Her alphabet song adds up to little more than a Scrabble hand, yet it is a surprising feat of memory all the same. My daughter doesn’t know her last name, can’t read or write, and has been known to mistake stickers for food. It turns out that her memory for the alphabet has far less to do with letters than lyrics. From Wheels on the Bus to Don’t Stop Believin’, she sings along to all of her favorite songs, piping up with every word and vowel she remembers. Her performance has nothing to do with comprehension; she has never seen or heard about a locker, yet she sings the word at just the right time in her rendition of the Glee song Loser like Me. (Go ahead and judge me. I judge myself.)
My daughter’s knack for learning lyrics is not unique to her or to toddlers in general. Adults are also far better at remembering words set to song than other strings of verbal material. That’s why college students have used music to memorize subjects from human anatomy to U.S. presidents. It’s why advertisers inundate you with catchy snippets of song. Who can forget a good jingle? To this day, I remember the phone number for a carpet company I saw advertised decades ago.
But what is it about music that helps us remember? And how does it work?

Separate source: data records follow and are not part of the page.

Simulation summary

Task: estimate the PBEsol result for a Na_Mg center in MgCoGeO₄ (Imma) (1 in every 4 substituted).
Answer: a 5.893 angstrom, length of lattice vector b 5.880 angstrom, c-axis length 8.351 angstrom, ⟨dNN⟩ (dopant site, 6-fold coordination) 2.180 angstrom and relative change in volume per atom 0.569 %

Q: What does PBEsol give for the (100) facet of RuCoNi (P2₁/m) (film thickness 8.7 Å)?
A: The work function is 4.84 eV.

Task: estimate the PBEsol result for a neutral Cd vacancy (site 6 of 6) in Cd3Se2Te (P3m1) (36-atom cell) (remark: doubtful).
Answer: net spin magnetic moment per cell 0.335 Bohr magnetons and maximum local spin moment 0.040 Bohr magnetons

Task: estimate the PET-OMat-S (machine-learned potential) result for Co₂Ag (I4/mmm).
Answer: C44 73.07 GPa, ν_VRH 0.320, speed of sound (longitudinal, polycrystalline) 4.632 km s⁻¹, polycrystalline transverse sound velocity 2.385 km s⁻¹ and Debye temperature from elastic constants 335.9 K

Task: estimate the PBEsol result for Cd2Hg3Se2Te3 (Imm2).
Answer: heat of formation -0.26 eV per atom

Task: estimate the r²SCAN result for ordered Zr₀.₂₅Ti₀.₇₅O₂ (P2).
Answer: a 4.669 angstrom, length of lattice vector b 5.563 angstrom and c-axis length 4.978 angstrom

Task: estimate the rVV10 result for the (001) surface of NiSi (Pmmn) (14.0 Å film).
Answer: work function 4.62 eV
Measurements on NiSi (Pnma) find a work function of 4.84 eV.

Task: estimate the PBE result for In₂TeS₂ (Imm2).
Answer: mass density 4.514 g/cm^3, average nearest-neighbor distance 2.595 angstrom, a 4.060 angstrom, length of lattice vector b 13.20 angstrom, c-axis length 5.784 angstrom and average distance from Te to its 2 nearest neighbors 2.744 angstrom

* Y3Pd2Al in P4/mmm: r2SCAN+rVV10 density of states within about 0.2 eV of the Fermi level 0.570 states/eV per atom
* MnCu3Zn4 in P4/mmm: PBEsol density of states within about 0.2 eV of the Fermi level 0.348 states/eV per atom, spin polarisation near the Fermi level -19.46 %, largest spin moment on one atom 2.679 μB, magnetocrystalline anisotropy (positive for an easy axis) 0.048 meV/atom, magnetocrystalline anisotropy per volume (positive for an easy axis) 0.625 MJ/m³, orbital moment of the most magnetic element 0.013 μB
* Ag3Cu3Ga2 in Pmmm, #47: WC density of states within about 0.2 eV of the Fermi level 0.303 states/eV per atom
* TiP-type AsHf: PBEsol density of states within about 0.2 eV of the Fermi level 0.271 states/eV per atom
* Ge2RuZr2 in P4/mbm, #127, +1% uniaxial strain along [110], other dimensions held: HSE06 density of states within about 0.2 eV of the Fermi level 0.239 states/eV per atom, energy relative to the unstrained cell 1.779 meV/atom, uniaxial stress, positive in tension 3.255 GPa
* Ga6MgSc in P4/mmm, #123: SOGGA11 density of states within about 0.2 eV of the Fermi level 0.502 states/eV per atom
* MgZnPt6 in Fm-3m, -0.8% biaxial strain in the (111) plane: HSE06 density of states within about 0.2 eV of the Fermi level 0.711 states/eV per atom, energy relative to the unstrained cell 2.389 meV/atom, mean in-plane stress, positive in tension -3.385 GPa
* MnSe3Ta in P2_1/m, #11: rVV10 density of states within about 0.2 eV of the Fermi level 0.550 states/eV per atom, largest spin moment on one atom 3.192 μB
* Co7Pd in P-6m2, #187: PBEsol density of states within about 0.2 eV of the Fermi level 0.829 states/eV per atom, spin polarisation near the Fermi level -63.13 %, largest spin moment on one atom 1.648 μB
* Ru3Ti5 in P4/mmm, #123, +2.4% biaxial strain in the (100) plane: rev-vdW-DF2 density of states within about 0.2 eV of the Fermi level 0.753 states/eV per atom
* ordered Hf0.5Zr0.5SeTe in P-3m1, #164: LDA density of states within about 0.2 eV of the Fermi level 0.275 states/eV per atom
* RuCu3Al5 in I-4m2, -1.2% uniaxial strain along [100]: r2SCAN density of states within about 0.2 eV of the Fermi level 0.440 states/eV per atom, energy relative to the unstrained cell 0.914 meV/atom, uniaxial stress, positive in tension -1.422 GPa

Calculated properties

With r2SCAN, we obtain for Y<sub>2</sub>TiIr<sub>4</sub>Ge<sub>3</sub> (P-4m2) a plasma energy ħω_p of 2.81 eV, an rms band velocity at the Fermi level of 3.32 ×10⁵ m/s, a λ × ρ<sub>0</sub> of 22.0 ×10⁻¹⁶ Ω m², a minimum plasma frequency of 1.86 eV, an ω<sub>p</sub>,max of 3.19 eV and a ρλ along the most favorable axis of 17.4 ×10⁻¹⁶ Ω m².

Calculations on YAgIn<sub>3</sub> (I4mm) with r2SCAN yield a mean Bader basin volume V<sub>Bader</sub> of Y of 19.6 Å3, a mean Bader basin volume V<sub>Bader</sub> of Ag of 24.7 Å3 and a mean Bader basin volume V<sub>Bader</sub> of In of 25.7 Å3.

First-principles data

## alpha-quartz SiO2 in P3221, vacancy of Si next to interstitial H, charge -2, spin 1/2, about C1 symmetry, nucleus: O with 2 Si at 1.58 to 1.87 Å, 2.3 Å from the atom with the most spin
HSE06 hybrid DFT results
net p spin on the atom (in its PAW sphere): 0.059 electrons

## monoclinic HfO<sub>2</sub> in P2<sub>1</sub>/c, N<sub>i</sub>, charge 0, spin 1/2, about C1 symmetry, nucleus: N with 1 O at 1.39 Å and 3 Hf at 2.19 to 2.77 Å, part of the defect and with the most spin
HSE06 hybrid DFT results
net p spin on the atom (in its PAW sphere): 0.489 electrons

It turns out that rhythm, rather than melody, is the crucial component to remembering lyrics. In a 2008 study, subjects remembered unfamiliar lyrics far better if they heard them sung to a familiar melody (Scarborough Fair) than if they heard them sung to an unfamiliar song or merely spoken without music. But they remembered the lyrics better still if they heard the lines spoken to a rhythmic drummed arrangement of Scarborough Fair. Even an unfamiliar drummed rhythm boosted later memory for the words. By why should any of these conditions improve memory? According to the prevailing theory, lyrics have a structural framework that helps you learn and recall them. They are set to a particular melody through a process called textsetting that matches the natural beat and meter of the music and words. Composers, lyricists, and musicians do this by aligning the stressed syllables of words with strong beats in the music as much as possible. Music is also comprised of musical phrases; lyrics naturally break down into lines, or “chunks,” based on these phrase boundaries. And just in case you missed those boundaries, lyricists often emphasize the ends of these lines with a rhyming scheme.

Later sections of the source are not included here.